Sadly, Diamantino’s good fortune is not meant to last. Distracted by the experience with the refugees, including a mother who lost her child while at sea, Diamantino misses a goal during the World Cup final. To add insult to injury, his evil twin sisters Natasha (Margarida Moreira) and Sonia (Anabela Moreira) bring on the stroke that kills their father, but they blame Diamantino and the loss of the championship. Their abuse of their brother continues when they take over as his managers and, unbeknownst to him, are robbing him blind by transferring money from his accounts to an offshore account of theirs.

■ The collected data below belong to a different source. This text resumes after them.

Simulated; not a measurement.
{"formula": "CH5N5O", "space_group": "Fdd2", "property": "electric field gradients and quadrupole couplings", "method": {"name": "r²SCAN+rVV10", "program": "dft", "known_error": "In our tests on 74 crystals, 83 quadrupole couplings of various elements lay typically 10% from the measured ones, and within 25% four times in five, though small ones can be far off."}, "notes": ["The gradients are for atoms at rest. Vzz is the tensor's principal value of largest size. A coupling is the size of eQVzz/h, for the isotope's tabulated quadrupole moment Q (Stone, IAEA, INDC(NDS)-0833, 2021). A site's number counts its element's sites in the structure's order.", "Our tests had no ²H, and no ¹⁴N in a molecule. Where water or a CH₃, NH₃ or NH₄ group turns, a measured coupling is an average, and can be far smaller.", "The remaining notes are on the crystal's structure and ground state.", "In a crystal of molecules, the gap in r²SCAN+rVV10 was typically 35 to 45% narrower than by G₀W₀ in our tests."], "caution": "Some of these results are doubtful; see the notes after them.", "structure": {"cell": {"a": 16.213, "b": 27.163, "c": 3.765}, "sites": [["C", "16b", 0.0151, 0.1425, 0], ["H", "16b", 0.0692, 0.2741, 0.5726], ["H", "16b", 0.0847, 0.2235, 0.8171], ["H", "16b", 0.0947, 0.0206, 0.5686], ["H", "16b", 0.1034, 0.4832, 0.714], ["H", "16b", 0.0962, 0.3801, 0.7783], ["O", "16b", 0.0199, 0.188, 0.0617], ["N", "16b", 0.0305, 0.4341, 0.5035], ["N", "16b", 0.037, 0.0679, 0.8221], ["N", "16b", 0.0455, 0.3882, 0.6179], ["N", "16b", 0.0674, 0.1138, 0.81], ["N", "16b", 0.1144, 0.2503, 0.6643]], "relaxed_in": "r²SCAN+rVV10", "starting_structure": "a calculated one from the Materials Cloud three-dimensional crystals database, as copied in the data set Massive Atomic Diversity"}, "values": {"sites": {"C": {"Vzz_1e21_V_per_m2": -1.57, "asymmetry": 0.98}, "H1": {"Vzz_1e21_V_per_m2": 2.62, "asymmetry": 0.02, "isotope": "2H", "quadrupole_coupling_size_MHz": 0.181, "highest_NQR_line_MHz": 0.137}, "H2": {"Vzz_1e21_V_per_m2": 2.28, "asymmetry": 0.03, "isotope": "2H", "quadrupole_coupling_size_MHz": 0.158, "highest_NQR_line_MHz": 0.12}, "H3": {"Vzz_1e21_V_per_m2": 2.5, "asymmetry": 0.01, "isotope": "2H", "quadrupole_coupling_size_MHz": 0.173, "highest_NQR_line_MHz": 0.13}, "H4": {"Vzz_1e21_V_per_m2": 2.87, "asymmetry": 0.01, "isotope": "2H", "quadrupole_coupling_size_MHz": 0.199, "highest_NQR_line_MHz": 0.149}, "H5": {"Vzz_1e21_V_per_m2": 2.25, "asymmetry": 0.23, "isotope": "2H", "quadrupole_coupling_size_MHz": 0.156, "highest_NQR_line_MHz": 0.126}, "O": {"Vzz_1e21_V_per_m2": 13.1, "asymmetry": 0.6, "isotope": "17O", "quadrupole_coupling_size_MHz": 8.12, "highest_NQR_line_MHz": 2.29}, "N1": {"Vzz_1e21_V_per_m2": -7.6, "asymmetry": 0.96, "Vzz_axis": "at 47° to its shortest bond (to N)", "isotope": "14N", "quadrupole_coupling_size_MHz": 3.75, "highest_NQR_line_MHz": 3.72}, "N2": {"Vzz_1e21_V_per_m2": -8.44, "asymmetry": 0.54, "Vzz_axis": "at 55° to its shortest bond (to N)", "isotope": "14N", "quadrupole_coupling_size_MHz": 4.17, "highest_NQR_line_MHz": 3.7}, "N3": {"Vzz_1e21_V_per_m2": -6.06, "asymmetry": 0.92, "Vzz_axis": "at 90° to the line to its nearest atom, an H", "isotope": "14N", "quadrupole_coupling_size_MHz": 2.99, "highest_NQR_line_MHz": 2.93}, "N4": {"Vzz_1e21_V_per_m2": 6.95, "asymmetry": 0.77, "Vzz_axis": "at 25° to its shortest bond (to N)", "isotope": "14N", "quadrupole_coupling_size_MHz": 3.44, "highest_NQR_line_MHz": 3.24}, "N5": {"Vzz_1e21_V_per_m2": 0.53, "asymmetry": 0.93, "Vzz_axis": "at 14° to the line to its nearest atom, an H", "isotope": "14N", "quadrupole_coupling_size_MHz": 0.26, "highest_NQR_line_MHz": 0.256}}}, "ground_state": {"method": "r²SCAN+rVV10", "program": "dft", "energy_above_hull_meV_per_atom": 155, "magnetic_order": "none"}, "notes_on_the_results": {"notes": ["By Löwdin's projections, N1's p orbital along the axis of Vzz holds 1.45 electrons, and the two across it 1.09 each on average; N2's p orbital along the axis of Vzz holds 1.46 electrons, and the two across it 1.08 each on average; N4's p orbital along the axis of Vzz holds 1.02 electrons, and the two across it 1.42 each on average. These counts move charge from anions to cations, so they compare only between sites with like neighbours, and to about 0.03 electron. In our tests such counts followed large changes of a gradient, but not always those of about 10%.", "Where the asymmetry is near 1, Vzz's sign and axis say little."]}, "run_times": {"this_property": ["r²SCAN+rVV10 single point with electric field gradients (48 atoms, 135 k-points): 14 s on 16 vCPUs (AMD EPYC).", "r²SCAN+rVV10 single point (48 atoms, 135 k-points): 25 s on 16 vCPUs (AMD EPYC).", "Together these used 10 vCPU-minutes."]}}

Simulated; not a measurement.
{"formula": "Mg3Sb2", "space_group": "R-3c", "property": "relaxed structure and formation energy", "method": {"name": "r²SCAN+rVV10", "program": "dft"}, "notes": ["A learned potential took the relaxation's first steps, and DFT finished it. No distortion of lower symmetry was looked for, except any that an order of spins or orbitals brings, so the crystal may be unstable against one.", "The values with spin–orbit coupling rest on a further run, with no atom moved. All the others leave it out.", "The hull is built from a list of measured and predicted phases of these elements, in the same method. Most of those were relaxed by a learned potential and then loosely by DFT, which in a few left the potential's cell as it was.", "The formation energy is relative to hcp Mg and rhombohedral Sb."], "caution": "Some of these results are doubtful; see the notes after them.", "values": {"formation_energy_eV_per_atom": -0.441, "energy_above_hull_meV_per_atom": 52, "cohesive_energy_eV_per_atom": 2.65, "band_gap_eV": 0.29, "gap_is_direct": true, "least_direct_gap_eV": 0.29, "density_g_per_cm3": 3.87, "volume_Å3_per_atom": 27.18, "magnetic_order": "none", "formation_energy_with_spin_orbit_eV_per_atom": -0.44, "band_gap_with_spin_orbit_eV": 0.21, "least_direct_gap_with_spin_orbit_eV": 0.21, "dimensions_of_bonding": 3, "is_polar": false, "nearest_neighbours_Å": {"Mg–Sb": 2.83}, "neighbours": {"Mg": "4 Sb (2 at 2.83 and 2 at 2.94 Å) and 2 Mg at 3.36 Å", "Sb": "6 Mg (3 at 2.83 and 3 at 2.94 Å)"}, "lowest_mixture_of_other_formulas": [{"formula": "Mg5Sb3", "space_group": "Pnma", "share_of_atoms": 0.8, "formation_energy_eV_per_atom": -0.4, "structure_is_by_analogy": true}, {"formula": "MgSb", "space_group": "Pbca", "share_of_atoms": 0.2, "formation_energy_eV_per_atom": -0.366, "structure_is_by_analogy": true}], "energy_above_that_mixture_meV_per_atom": -47}, "measured": ["Measured on Mg3Sb2 (hexagonal, P-3m1): band gap 0.82 eV.", "Measured on Mg3Sb2 (α, P-3m1): band gap 0.82 eV (298 K).", "Measured on Mg3Sb2 (P-3m1): density 4.09 g/cm³.", "Measured on Mg3Sb2 (hexagonal, P-3m1): density 3.99 g/cm³ (298 K).", "Measured on Mg3Sb2 (α, P-3m1): density 4.088 g/cm³.", "Measured on Mg3Sb2 (P-3m1): formation enthalpy -68 kcal/mol, or -0.59 eV/atom.", "Measured on Mg3Sb2 (trigonal, P-3m1): formation enthalpy -313 kJ/mol (298 K).", "Measured on Mg3Sb2 (P-3m1): formation enthalpy -300.1 kJ/mol.", "Measured on Mg3Sb2 (P-3m1): volume 26.18 Å³/atom (diffraction)."], "structure": {"cell": {"a": 7.346, "c": 17.445}, "sites": [["Mg", "18e", 0.2639, 0, 0.25], ["Sb", "12c", 0, 0, 0.1236]], "relaxed_in": "r²SCAN+rVV10", "before_relaxation": {"source": "a calculated one from the Alexandria database", "space_group": "R-3c", "cell": {"a": 7.423, "c": 17.474}, "sites": [["Mg", "18e", 0.2598, 0, 0.25], ["Sb", "12c", 0, 0, 0.1204]]}}, "notes_on_the_results": {"notes": ["With a gap as narrow as this crystal's, r²SCAN+rVV10 can put the wrong valley lowest, as it does in Ge.", "The crystal lies 52 meV per atom above another structure of this formula, one from the Materials Project in space group Ia-3. That structure has a formation energy of −0.492 eV per atom and 29.2 Å³ per atom, and is listed with 40 atoms in its primitive cell. On its own mesh of k-points, that structure's gap is 1.6 eV in r²SCAN+rVV10.", "Another structure of this formula, a measured one (COD 1539534) in space group P-3m1, lies 45 meV per atom below the crystal.", "This formula's usual form at room temperature is the measured one in space group P-3m1, though that isn't the lowest in this calculation.", "No moments survive from a start with parallel spins.", "The band gap is direct, at Γ.", "Spin–orbit coupling changes the gap by at most a third, and on average narrows the direct gaps by under a third of the least one, so the bands are taken not to be inverted by it.", "In r²SCAN+rVV10, a gap as narrow as this crystal's is often half the real one, or less."], "on_the_method": {"known_error": "On compounds with a large volume per atom in our tests, it missed measured formation enthalpies by 0.06 eV per atom and volumes by 1.7% on average. Its competing phases and elements may have used any of our builds. Put on one zero, their energies agreed within 0.13 meV per atom in nine of ten, but about one magnetic run in fifty ended in another state."}}, "run_times": {"relaxation_and_ground_state": ["The learned potential PET-MAD, first guess at the structure, which DFT may not use (10 atoms): 13 s on 4 vCPUs (Intel Xeon).", "r²SCAN+rVV10 single point, 5 runs (10 atoms): from 8 s (50 k-points) to 16 s (50 k-points, spin-polarised) on 4 vCPUs (Intel Xeon), summing to 60 s.", "r²SCAN+rVV10 relaxation (10 atoms, 4×4×4 k-mesh, 4 steps): 15 s on 4 vCPUs (Intel Xeon).", "r²SCAN+rVV10 single point with band energies (10 atoms, 108 k-points, bands at 60 k-points): 5 s on 16 vCPUs (AMD EPYC).", "r²SCAN+rVV10 single point with band energies, 2 runs (10 atoms, 108 k-points, bands at 3 k-points): 8 to 10 s each on 4 vCPUs (Intel Xeon).", "r²SCAN+rVV10+SOC single point with band energies, 2 runs (10 atoms, 50 k-points): 5 s (bands at 10 k-points) and 8 s (with a search for the band edges over many further k-points) on 16 vCPUs (AMD EPYC).", "Together these used 12 vCPU-minutes."]}}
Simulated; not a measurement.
{"formula": "FeCO3", "space_group": "R-3c", "property": "the electronic and static permittivities, Born charges and optical vibrations at Γ", "method": {"name": "the dielectric response, starting from the crystal as relaxed in HSE06+D3", "program": "our DFT code", "run_in": "HSE06+D3", "as_run": ["Our DFT code calculated the response to a field and the vibrations at Γ by perturbation theory in HSE06+D3, for the relaxed crystal, in its magnetic order and averaged over that order's domains. The force constants come from a coarser k-mesh than usual, on which soft polar vibrations come out too soft."], "by_quantity": ["birefringence: HSE06+D3, of the electrons alone, at long wavelengths; in size", "refractive index: HSE06+D3, of the electrons alone, at long wavelengths"], "in_general": "Perturbation theory gives the electronic permittivity and, except in most magnets, the Born charges. Where it can't take the ground state's functional, another stands in. Harmonic vibrations give the ions' part. Against measurements, r²SCAN's electronic permittivity was typically 5% off (HSE06's 2%), at worst 31% high or 66% low, and the top frequency 3%. Across 120 crystals, r²SCAN's static permittivity was typically 4% off below 20, and 21% above. Our DFT code gives the electrons' response and force constants. A repeat uses VASP. Our own scripts take slopes where runs give only forces or Berry phases, impose symmetry and sum rules, find the modes, and apply Gonze and Lee's formulas."}, "notes": ["Our DFT code calculated the response to a field and the vibrations at Γ by perturbation theory in HSE06+D3, for the relaxed crystal, in its magnetic order and averaged over that order's domains. The force constants come from a coarser k-mesh than usual, on which soft polar vibrations come out too soft."], "caution": "Some of these results are doubtful; see the notes after them.", "values": {"electronic_permittivity": 3.21, "static_permittivity": 7.6, "refractive_index": 1.791, "birefringence": 0.222, "lowest_optical_vibration_at_Γ_in_cm⁻¹": 187, "highest_vibration_at_Γ_without_the_longitudinal_shift_in_cm⁻¹": 1456, "highest_vibration_at_Γ_with_the_longitudinal_shift_in_cm⁻¹": 1622}, "structure": {"cell": {"a": 4.67, "c": 15.253}, "sites": [["Fe", "6b", 0, 0, 0], ["C", "6a", 0, 0, 0.25], ["O", "18e", 0.2736, 0, 0.25]], "relaxed_in": "HSE06+D3", "starting_structure": "a measured one from the Crystallography Open Database"}, "notes_on_the_results": {"notes": ["Electronic permittivity ε∞, with the ions held: 3.47 in the plane of a and b and 2.69 along c, with a mean of 3.21. Well below the gap and above the vibrations, the mean gives a refractive index of 1.791, and the birefringence is 0.222, with the lower index for a field along c.", "Born charges in e, as means over directions: Fe +2.44, C +2.47 (principal values +0.45, +3.48 and +3.48), O −1.64 (principal values −2.70, −1.43 and −0.78).", "Static permittivity, with the ions free and the cell held: 8.22 in the plane of a and b and 6.38 along c, with a mean of 7.61. Of the 4.40 that the ions add to the mean, 1.32 comes from the vibration at 312 cm⁻¹ (kinetic energy 64% O and 30% Fe), 0.94 from that at 189 cm⁻¹ (58% O and 36% Fe) and 0.90 from that at 216 cm⁻¹ (64% Fe and 36% O). The lowest vibration that adds 0.1 or more is at 187 cm⁻¹ (57% Fe and 41% O), and adds 0.39. The polar vibrations' mean frequency, weighted by what each adds and taken over inverse squares, is 246 cm⁻¹.", "Optical vibrations at Γ, without the longitudinal shift, run from 187 to 1456 cm⁻¹, and number 27. The lowest one's kinetic energy is 57% Fe and 41% O, and the highest one's 74% C and 26% O. With the field that a long polar wave brings, the highest frequency in any direction is 1622 cm⁻¹."], "on_the_method": {"caveats": ["D3's coefficients change steeply with this crystal's size, which may have given it a false cell, energy, modulus or magnetic order."]}}, "run_times": {"this_calculation": ["Our DFT code, HSE06+D3 DFPT Γ-point phonons with their ground state (20 atoms, 18 k-points, spin-polarised): 59 min on 16 vCPUs (AMD EPYC).", "Our DFT code, HSE06 single point (20 atoms, 40 k-points, spin-polarised): 9.0 min on 16 vCPUs (AMD EPYC).", "Our DFT code, HSE06 DFPT permittivity and Born charges with their ground state (20 atoms, 40 k-points, spin-polarised): 15 min on 32 vCPUs (AMD EPYC).", "Together these used 26 vCPU-hours."]}}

As if that wasn’t enough, the Portuguese Secret Service has been monitoring Diamantino and are under the mistaken impression that the offshore accounts are his. Aware of his fascination with refugees and his desire to adopt one, lesbian agents Lucia (Maria Leite) and Aisha (Cleo Tavares) cook up a plan in which computer whiz Aisha will portray teenage male refugee Rahim. Rahim will move into Diamantino’s house thereby allowing Aisha will gain access to his computer.


Meanwhile, Natasha and Sonia have teamed up with evil Minister Ferro (Joana Barrios) and mad scientist Dr. Lamborghini (Carla Maciel) to create clones of Diamontino all in the name of a right-wing movement whose language and actions echo those of Donald Trump. Will the goodness of Diamantino triumph over the evil that surrounds him? You’ll have to find out by seeing the movie.


Whatever substances that Abrantes and Schmidt were consuming (if any at all) should be shared with other filmmakers so that we can have more wonderful and wacky experiences like “Diamantino”. In Portuguese with English subtitles.